One of my friends and neighbours when I lived in Burgeo, Newfoundland, was “Uncle” Art Baggs, who had been a fisherman on the sou'west coast since the 1890s. He remembered meeting his first whales at the age of eight, when he accompanied his father in a four-oared dory to the offshore cod fishery at the Penguin Islands.

“ 'Twas a winter fishery them times, and hard enough. The Penguins lies twenty miles offshore... nothin' more'n a mess of reefs and sunkers... we'd row out there on a Monday and stay till we finished up our grub...

“They was t'ousands of the biggest kind of whales on the coast them times. Companies of 'em would be fishing herrings at the Penguins whilst we was fishing cod. Times we'd be the only boat, but they whales made it seem as we was in the middle of a girt big fleet. They never hurted we and we never hurted they. Many's the time a right girt bull would spout so close you could have spit baccy juice down his vent. Me old Dad claimed they'd do it a-purpose; a kind of joke, you understand.”

It was during the winter of 1913 that Arthur witnessed the disappearance of the great whales.

“Back about 1900 they Norway fellows built a blubber factory eastward of Cape La Hune. They called it Balaena and, me son, it were some dirty place! They had two or three little steamers with harpoon guns, and they was never idle.

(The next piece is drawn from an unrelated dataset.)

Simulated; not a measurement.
{"formula": "Sc3AgN", "space_group": "I4/mcm", "property": "optical response and colour of a metal", "method": {"name": "r²SCAN", "program": "dft", "known_error": "In our tests on 21 metals, its reflectance near 633 nm missed the measured one by 4 percentage points in the median, but by 19 to 28 in copper, TiN and AuAl₂, and in an earlier test by 38 in VN."}, "notes": ["The spectrum is that of independent particles, without local fields or spin–orbit coupling. The free electrons' damping isn't calculated, but taken as 0.1 eV. The transitions between bands are smeared by 0.1 eV, and their lifetimes, which would smooth peaks and dips, are left out.", "A reflectance is a flat surface's at normal incidence, and the colour is that of its mirror reflection in daylight. They and ε are means over polarisations. The film is free-standing and has that mean ε, and the sunlight is AM1.5G. The sphere is far smaller than the wavelength, and a value for a range is a mean over photon energy. The dip is the lowest clear local minimum from 390 to 750 nm, and its place is only rough.", "r²SCAN puts the filled d bands of Ag too high, so any transitions from them begin too low, in a true metal by some tenths of an eV.", "The lowest plasmon is taken as the first energy at which ε₁ rises through zero with an ε₂ under 2, or under 5 if that zero is sharp. The strongest peak of energy loss can lie far higher."], "values": {"unscreened_plasma_energy_of_free_electrons_eV": 2.66, "least_unscreened_plasma_energy_over_polarisations_eV": 2.49, "polarisation_of_plasmon_and_onset": "along c", "lowest_plasmon_eV": 6.14, "interband_onset_eV": null, "reflectance_percent": {"450 nm": 39, "550 nm": 42, "633 nm": 40, "650 nm": 40}, "permittivity_at_633_nm": {"ε1": 7.1, "ε2": 12}, "dip_in_reflectance": {"wavelength_nm": 700, "reflectance_percent": 37}, "interband_ε2": {"0.5 eV": 18, "0.75 eV": 11, "1 eV": 17, "1.25 eV": 14, "1.5 eV": 14, "2 eV": 13, "3 eV": 9.7, "5 eV": 7.2}, "colour_CIELAB": {"L*": 71, "a*": -1, "b*": 3, "C*": 3}, "sunlight_absorbed_by_an_opaque_piece_percent": 57, "daylight_through_a_10_nm_film_percent": 34, "width_of_hyperbolic_range_eV": 0.0, "absorption_of_a_small_sphere_in_water_um2_per_um3": {"400 to 700 nm": 16, "700 to 1350 nm": 7.3}, "mean_interband_ε2_from_800_to_2500_nm": 14}, "structure": {"cell": {"a": 6.201, "c": 8.92}, "sites": [["Sc", "4a", 0, 0, 0.25], ["Sc", "8h", 0.2033, 0.7033, 0], ["Ag", "4b", 0, 0.5, 0.25], ["N", "4c", 0, 0, 0]], "relaxed_in": "r²SCAN", "starting_structure": "a calculated one from the Open Quantum Materials Database"}, "ground_state": {"method": "r²SCAN", "program": "dft", "energy_above_hull_meV_per_atom": 0, "magnetic_order": "none"}, "notes_on_the_results": {"notes": ["The free electrons' plasma energy is 2.66 eV (2.5 across c and 3.0 along c). The plasmon is given for light polarised along c, where the crystal conducts best. That polarisation's ε₁ first rises through zero at 0.74 eV, but with an ε₂ of 12 that is too damped to count as a plasmon. The lowest zero that is sharp, or has little loss, is the plasmon at 6.14 eV. By axis, the lowest plasmons are: none under 8 eV (a zero at 0.66 eV is too damped) across c and 6.14 eV (a zero at 0.74 eV is too damped) along c.", "Up to 8 eV, the mean ε₂ of the transitions between bands has local peaks of 17 at 1.0 eV and 7.6 at 5.9 eV. For light polarised along c, the ε₂ of the transitions between bands is already over 1 at 0.3 eV, the lowest energy that is looked at, so no onset is given. A clear window, in which it stays under 1 just above the plasmon, is looked for only where the plasmon lies under 5 eV.", "Between 0.5 and 5 eV, a small sphere of it in water absorbs with its most prominent peak at 4.12 eV, where its cross-section for each volume is 49 μm² per μm³ and ε is 0.10 + 6.4i for the polarisation that absorbs most. The sphere's plasmon needs ε₁ near −3.5 and a small ε₂.", "From 5.24 eV to 5.97 eV, ε₁ is negative for one polarisation and positive for another, and that is the widest of several such stretches. But to count as hyperbolic it has to be larger in size than ε₂ in both, and no such range is 0.05 eV wide. Within that stretch it comes nearest at 5.86 eV, where ε is 1.5 + 8.1i across c and −1.3 + 6.4i along c.", "The remaining notes are on the crystal's structure and ground state.", "The crystal's relaxation began in space group C2/c with 10 atoms in the primitive cell, and ended within 0.03 Å of the higher symmetry of space group I4/mcm."]}, "run_times": {"this_property": ["r²SCAN single point with independent-particle optics (10 atoms, 7×7×7 k-mesh, 81 empty bands, k·p interpolation between the k-points): 36 min on 16 vCPUs (AMD EPYC)."]}}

Most days each of 'em would tow in a couple of sulphur-bottoms [blues] or finners and the shoremen would cut 'em up some quick. No trouble to smell that place ten miles away.

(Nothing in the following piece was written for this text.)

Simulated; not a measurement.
{"formula": "MgCO3", "space_group": "R-3c", "property": "point defect", "of": {"defect": "Fe on Mg's site"}, "method": {"name": "r²SCAN supercell at one k-point, searched from several starting structures in PBEsol, corrected for its size, and set against HSE06's band edges", "program": "VASP 6.6.1, with our DFT code for the band edges and the permittivity, and pydefect 0.10.1 for the correction", "known_error": "Twenty-nine levels of Ti to Cu, nearly all in tetrahedral semiconductors, were 0.2 eV from measured ones on average, but both in gaps of over 3.5 eV were 0.8 too high; formation energies were 0.5 eV off for Schottky and Frenkel pairs, nearly all in halides, and a like calculation of neutral oxygen vacancies was 0.8 eV off."}, "notes": ["Charges from +4 to −2 were calculated, in a supercell of 110 atoms whose images lie 10.3 Å apart. There, at one mean-value k-point, away from Γ, VASP relaxed 33 defect structures with PBEsol, and then, with r²SCAN, the best at each charge that the defect held. A relaxation stops, often at its first step in the second functional, once it is predicted to gain under 4 meV more in the first or 8 meV in the second, and that gain is counted. One that runs out of steps may have up to 50 meV left. The size correction (after Kumagai and Oba) uses a static permittivity of 5.5 to 7.1 by axis.", "An electron that might trap itself beside it wasn't sought. Only the nearest neighbours are listed, so longer bonds may be left out.", "The remaining notes are on the crystal's structure and ground state.", "The gap in r²SCAN is typically 20 to 30% too narrow, by our tests."], "caution": "Some of these results are doubtful; see the notes after them.", "values": {"stable_charges": null, "transition_levels": null, "formation_energy_with_fermi_level_at_valence_band_top_eV": null, "formation_energy_with_fermi_level_in_mid_gap_eV": null}, "structure": {"cell": {"a": 4.636, "c": 14.949}, "sites": [["Mg", "6b", 0, 0, 0], ["C", "6a", 0, 0, 0.25], ["O", "18e", 0.277, 0, 0.25]], "relaxed_in": "r²SCAN", "starting_structure": "a measured one from the Crystallography Open Database"}, "ground_state": {"method": "r²SCAN", "program": "our DFT code", "energy_above_hull_meV_per_atom": 0, "magnetic_order": "none"}, "notes_on_the_results": {"notes": ["The band edges are HSE06's, by our DFT code, 7.2 eV apart. Aligned by the mean electrostatic potential, HSE06's valence-band top lies 0.94 eV below r²SCAN's, and its conduction-band bottom 0.44 eV above r²SCAN's, whose gap is 5.78 eV with the supercell's settings. Unless it is said below, a deep level stays put while those edges move, so its depth changes by that edge's shift.", "The defect's levels aren't settled, since at a charge of +3 a run didn't finish or didn't settle.", "The study goes on without counting those runs of the defect, so none of the numbers below is settled. That leaves no calculated state at a charge of +3, though one there may be stable. It may lie far lower, so any formation energy below may be far too high, and any charge beyond those that were calculated is a guess. As the Fermi level rises through the gap, the defect's charge goes from +1 to 0, then −1. (+1/0) lies 2.79 eV above the valence-band top and 4.38 eV below the conduction-band bottom. (0/−1) lies 6.25 eV above the valence-band top and 0.91 eV below the conduction-band bottom.", "At a charge of 0, with four unpaired electrons and 94% of the atoms' spin on one Fe, it has 6 O at 2.12 to 2.15 Å, where Mg had 6 O at 2.10 Å. At a charge of −1, with three unpaired electrons and 96% of the atoms' spin on one Fe, it has 6 O at 2.21 Å, where Mg had 6 O at 2.10 Å. At a charge of +1, with five unpaired electrons and 86% of the atoms' spin on one Fe, it has 6 O at 2.04 Å, where Mg had 6 O at 2.10 Å.", "Formation energy, not settled: 0.18 eV with the Fermi level in mid-gap (−2.61 eV at the valence-band top and −0.73 eV at the conduction-band bottom), under the conditions of growth that favour the defect most, with chemical potentials, counted from the elements at 0 K, of −1.15 eV for Fe and −4.91 eV for Mg, in equilibrium with elemental C, solid CO₂ from the Materials Project and solid Fe₂O₃ from the Materials Project. Where the energy is below zero, the defect would form until it had moved the Fermi level.", "At a charge of +1 the defect can capture an electron from the conduction-band bottom, which frees 4.38 eV. Its luminescence isn't settled, since its levels aren't, so these numbers are only for information. The atoms then move, by 1.3 amu^½ Å in mass-weighted distance, and give 0.98 eV to phonons, so the emission peaks at 3.40 eV. Of that relaxation, 0.43 eV is the correction for the cell's size, mostly for the ions' polarisation beyond it. The motion and its forces are only those within the cell. By the forces that set off that motion, the phonons' mean energy is 107 meV, and so the Huang–Rhys factor is 9.2. That makes the band 0.76 eV wide at half its height in the cold, and 0.77 eV at 300 K. The two states' parabolas cross 3.0 eV up, which is the classical barrier to capture without light. Any error in HSE06's gap passes into these energies.", "At a charge of +4 and +2 at least one starting structure didn't settle, or rearranged the whole cell, and is left out. Where Fe has a partly filled d or f shell, its levels are less sure, since r²SCAN misplaces such a shell.", "The remaining notes are on the crystal's structure and ground state.", "Learned potentials relaxed some other structures of this formula and put them higher, and DFT didn't calculate them, so one may still be lower."]}, "run_times": {"this_property": ["Our DFT code, r²SCAN single point (10 atoms, 100 k-points): 6 s on 4 vCPUs (AMD EPYC).", "Our DFT code, HSE06 single point with band energies (10 atoms, 4×4×4 k-mesh, bands at 4 k-points): 15 s on 16 vCPUs (AMD EPYC).", "Our DFT code, r²SCAN single point with band energies (10 atoms, 200 k-points, bands at 4 k-points): 4 s on 4 vCPUs (AMD EPYC).", "Our DFT code, r²SCAN DFPT Γ-point phonons, permittivity and Born charges with their ground state (10 atoms, 100 k-points, further k-points of its own for the field's response): 9 s on 16 vCPUs (AMD EPYC).", "pydefect, finite-size charge corrections, 33 runs: 2 to 4 s each on 4 vCPUs (AMD EPYC), summing to 91 s.", "Its runs, timed or not, include those on the perfect crystal, and any on an element, but not those behind its hull of competing phases."]}}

“And floating whales! When they got the most of the blubber off, they turned 'em loose, the meat all black, and them all blasted up so high they nigh floated out of the water. Some days when I been jigging off shore 'twas like a whole new kit of islands had growed there overnight. Five or ten in sight at once and each one with t'ousands of gulls hangin' over it like a cloud.

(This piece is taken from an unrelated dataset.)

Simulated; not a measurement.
{"title": "The resistivity that dilute Ti adds to Cu", "method": "Plane-wave PAW DFT, at 570 eV with a Fermi–Dirac smearing of 0.1 eV. In a small cell of 64 sites, r²SCAN relaxed each defect from one or more shaken starts with no symmetry, and the lowest end was searched for lower electronic and magnetic states in each functional but LAK, which is run without spin, and only where r²SCAN finds no moment. A moment that gains under 0.01 eV is dropped. That form, and up to two within 0.2 eV of it, were then relaxed with their symmetry held in a large cell of 216 sites at the crystal's own lattice, which chose between them. The resistivity is that of a lone defect in the infinite metal, to all orders in the large cell's self-consistent potential (on 4×4×4 k-points), and is averaged over its equivalent sites and orientations. One at.% is one defect for each 100 of the crystal's atoms. PBEsol, RPBE and LAK take the same structure, scaled to their own volume of the crystal. It's the cold, dilute limit, with no phonons, clusters or Kondo effect, and with no spin–orbit coupling unless that is named.", "our tests": "In our r²SCAN tests on about ten symmetric defects in six good metals, a denser mesh or a smearing of 0.04 eV changed the resistivity by at most 2%, and a cell of half the size by at most 4% (or 5% for one very weak scatterer). On 28 impurities' places, about twice as many fresh starts of the same kinds found nothing lower by more than about 0.01 eV. The functionals' spread is no bound on the error.", "lab check": "This method passed its lab check on elemental metals. The main method differed from the measured residual resistivities of 67 solutes and vacancies, in 12 elemental metals, by 30% on average, where our limit for passing is 35%. The 6 vacancies were off by a factor of 1.6 on average (5 too high), and the 12 solutes in cobalt by a factor of 1.6 on average (11 too low). The worst was a magnetic solute, too low by a factor of 4.9 in r²SCAN, but within a quarter in three other functionals. The main method differed from 6 less certain values, among them Ru's only two, by a factor of 2.3 on average. We found no measurement for Rh, Ir or a compound.", "host": {"formula": "Cu", "structure": "fcc", "space group": "Fm-3m (225)", "a, b and c in r²SCAN, Å": [3.576, 3.576, 3.576]}, "defects": [{"defect": "Ti on the Cu site", "the added resistivity in the dilute limit, in µΩ·cm per at.%, as a mean over directions": {"r²SCAN": 11.7, "PBEsol": 11.8, "RPBE": 11.6, "LAK": 11.4}, "the methods' range, as % of their mean": 3, "that resistivity from the small cell, in r²SCAN": {"relaxed": 12.3, "with the host's atoms left on their sites": 12.2}, "the relaxed defect, in r²SCAN": {"nearest atoms' distances from it, Å (and those of their sites in the perfect crystal)": ["12 Cu at 2.57 (2.53)"], "largest move of a host atom, Å": 0.04, "swelling of the crystal at a fixed number of sites, Å³, from the stress": 5.3, "Bader charge, e": 1.39}, "search": {"starts": 1}}], "series": ["The resistivity of Ti in place of an atom in conductors for wiring", "The resistivity of foreign atoms on the Cu site of Cu"], "structures, in r²SCAN": {"crystal": {"primitive vectors, Å": [[0.0, 1.7879, 1.7879], [1.7879, 0.0, 1.7879], [1.7879, 1.7879, 0.0]], "atoms, Å": ["Cu 0 0 0"], "supercell, in primitive vectors": [[6, 0, 0], [0, 6, 0], [0, 0, 6]]}, "Ti on the Cu site": {"place in the crystal, Å": [0.0, 0.0, 0.0], "nearest atoms, from there": ["Ti 0 0 0", "Cu 1.818 1.818 0", "Cu -1.818 -1.818 0", "Cu 1.818 0 1.818", "Cu 0 -1.818 1.818", "Cu -1.818 0 -1.818", "Cu 0 1.818 -1.818", "Cu 0 1.818 1.818", "Cu -1.818 0 1.818", "Cu -1.818 1.818 0", "Cu 0 -1.818 -1.818", "Cu 1.818 0 -1.818", "Cu 1.818 -1.818 0", "Cu 0 0 3.568", "Cu 0 3.568 0", "Cu -3.568 0 0", "Cu 3.568 0 0", "Cu 0 -3.568 0", "Cu 0 0 -3.568"]}}, "run_times": ["r²SCAN relaxation of the perfect crystal (1 atoms): 4 s on 8 vCPUs (AMD EPYC).", "r²SCAN relaxations from several starts, without symmetry, in the DFT code (64 atoms): 493 s on 16 vCPUs (AMD EPYC).", "r²SCAN search for lower electronic states in the DFT code (64 atoms): 270 s on 16 vCPUs (AMD EPYC).", "PBEsol stresses of the perfect crystal, for its volume, in the DFT code (1 atoms): 5 s on 8 vCPUs (AMD EPYC).", "PBEsol search for lower electronic states in the DFT code (64 atoms): 106 s on 16 vCPUs (AMD EPYC).", "RPBE stresses of the perfect crystal, for its volume, in the DFT code (1 atoms): 6 s on 8 vCPUs (AMD EPYC).", "RPBE search for lower electronic states in the DFT code (64 atoms): 130 s on 16 vCPUs (AMD EPYC).", "r²SCAN relaxation (216 atoms): 76 s on 16 vCPUs (AMD EPYC).", "r²SCAN residual resistivity in the DFT code, 3 runs (64 to 216 atoms): 29 to 255 s each on 16 vCPUs (AMD EPYC).", "PBEsol residual resistivity in the DFT code (216 atoms): 313 s on 16 vCPUs (AMD EPYC).", "RPBE residual resistivity in the DFT code (216 atoms): 241 s on 16 vCPUs (AMD EPYC).", "LAK stresses of the perfect crystal, for its volume, in the DFT code (1 atoms): 6 s on 8 vCPUs (AMD EPYC).", "LAK residual resistivity in the DFT code (216 atoms): 376 s on 16 vCPUs (AMD EPYC).", "r²SCAN single point on the perfect supercell in the DFT code, 2 runs (64 to 216 atoms): 12 to 35 s each on 16 vCPUs (AMD EPYC).", "PBEsol single point on the perfect supercell in the DFT code (216 atoms): 30 s on 16 vCPUs (AMD EPYC).", "RPBE single point on the perfect supercell in the DFT code (216 atoms): 32 s on 16 vCPUs (AMD EPYC).", "r²SCAN stresses of the perfect crystal, for its volume, in the DFT code (1 atoms): 7 s on 8 vCPUs (AMD EPYC)."]}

“ 'Twas a hard winter for weather and I never got out to the Penguin Islands as much as in a good year, but when I was there I hardly see a whale. Then, come February, one morning when 'twas right frosty and nary a pick of wind, I was workin' a trawl near the Offer Rock when I heared this girt big sound. It kind of shivered the dory.

“I turned me head and there was the biggest finner I ever see. He looked nigh as big as the coastal steamer. He was right on top of the water and blowin' hard, and every time he blowed, the blood went twenty feet into the air... I could see there was a hole into his back big enough to drop a puncheon into.

“Now I got to say I was a mite feared... I was tryin' to slip me oars twixt the t'ole pins, quiet like, when he began to come straight for I. Was nothin' to be done but grab the oar to fend him off, but he never come that close. He hauled off and sounded and I never saw he again... no, nor any of his like, for fifty year.”

During the mid-1950s, to the astonishment of most of the younger fishermen, who had never seen a great whale before, some fin whales reappeared along the sou'west coast. A pod of half a dozen even took to wintering amongst the Burgeo islands. Arthur was delighted to welcome them back again, and when my wife and I came to Burgeo in 1962, he showed them to us with proprietary pleasure.

These resident finners fed on herring in the runs and channels between the islands and each winter through the next five years from December into March I could look out the seaward windows of our house almost any day and see them spouting high puffs of hoary mist into the cold air. Unmolested by human beings, they were quite fearless, allowing power dories and even big herring seiners to approach within a few yards. In the course of the years, I became almost as familiar with them as if they had been cattle-beasts in a neighbouring field, but by far the most spectacular view I ever had was on a fine July day in 1964.

The pilot of a Beaver float plane was taking my wife and me joy-riding along the towering, rock-ribbed coast to the eastward of Burgeo. It was a cloudless afternoon and the cold waters below us were unusually transparent. As we crossed the broad mouth of one of the fiords, our pilot unexpectedly banked the plane and put her into a shallow dive. When he levelled out at less than a hundred feet we were flying parallel to a pod of six fin whales.